Yesterday morning, as all of this was percolating in me, Azalea expressed a desire to earn some money for a toy she was craving. Honestly, I am ambivalent about having her "earn money" at this young age because she should be helping to help. However, I thought it might be interesting to see what would happen. So I said, hey, I could use some help with these mountains of laundry, which is outside of the realm of her usual chores.
"Okay!" she said, and was ready for the fun to begin.
She started by grabbing random items from the pile and making floppy little packages with them. If I hadn't been so aware of this whole question of acceptance of what is versus pushing for excellence, I might have just said, "Thanks, honey," and waited for her to lose interest in the whole shebang and go off and play. But instead I decided to foster a little of my own inner Chua-style Chinese Mother and actually teach her how to fold, like for real. Not exactly math drills, but a start.
When I got serious and slowed her down, really explaining how to lay the front of the shirt on the floor, line up the hems, fold the sleeves in, etc., she bristled at first, saying, "No, Mama, I want to do it my way."
To which I replied, "Nope. You are going to do it my way. The right way."
And she squeaked a few more times, saying she already knows how to fold. Ordinarily, I might have thought this was kind of tender, that maybe learning makes her feel vulnerable, thus she wants to avoid it, thus I shouldn't push the matter. But this time I said, "No, you don't. But I'll teach you."
I have to say, it felt great. No fussing about, oh, well, gosh, this is just my humble way of folding and maybe they do it differently in other houses or countries, so maybe I shouldn't be forcing my conditioned ideas about folding onto my daughter. It was just, hey, let's get you down with the laundry program.

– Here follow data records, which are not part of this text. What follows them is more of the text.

# Learned estimates of DFT results for known or invented materials

[ML-r2SCAN+rVV10] film of Mo(100) on MgAl2O4(100), coincidence cell 2: shortest distance across the interface = 2.02 Å
[ML-r2SCAN+rVV10] R-3m CdCl2(0001) on R-3m SrSn2As2(0001): shortest distance across the interface = 3.59 Å
[ML-r2SCAN+rVV10] film of Hf(10-11) on CsCl(110): shortest distance across the interface = 2.67 Å
[ML-r2SCAN+rVV10] film of KNbO3(010) on PbSe(110): shortest distance across the interface = 2.47 Å
[ML-r2SCAN+rVV10] film of hexagonal NbN(10-11) on Ca4Sb2O(001): shortest distance across the interface = 2.56 Å
[ML-r2SCAN+rVV10] film of ScPdSb(100) on hexagonal MoTe2(0001): shortest distance across the interface = 2.79 Å
[ML-r2SCAN+rVV10] film of Zr5Al3C(10-10) on cubic La2O3(110): shortest distance across the interface = 1.81 Å
[ML-r2SCAN+rVV10] film of BaSnO3(110) on trigonal SiO2(10-10), coincidence cell 2: shortest distance across the interface = 1.62 Å
[ML-r2SCAN+rVV10] film of ZrIr3(111) on CaNb2O4(010): shortest distance across the interface = 2.89 Å
[ML-r2SCAN+rVV10] film of Ta(110) on AlP(100), coincidence cell 2: shortest distance across the interface = 2.48 Å
[ML-r2SCAN+rVV10] film of RuSi(100) on W2C(111): shortest distance across the interface = 2.06 Å
[ML-r2SCAN+rVV10] film of NaCl(110) on TaRu(101): shortest distance across the interface = 2.56 Å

When one of her shirts had two sleeves inside out, Azalea immediately handed it to me, saying, "I can't get it right."
"Yes you can," I said.
She tried and tried, pulling sleeves through sleeves, even cried a little out of frustration, but I just sat there, not budging, until she figured it out.
And then she hopped along to pack up some dolls for a playdate—the No. 1, most gloriously ordinary girl on Earth.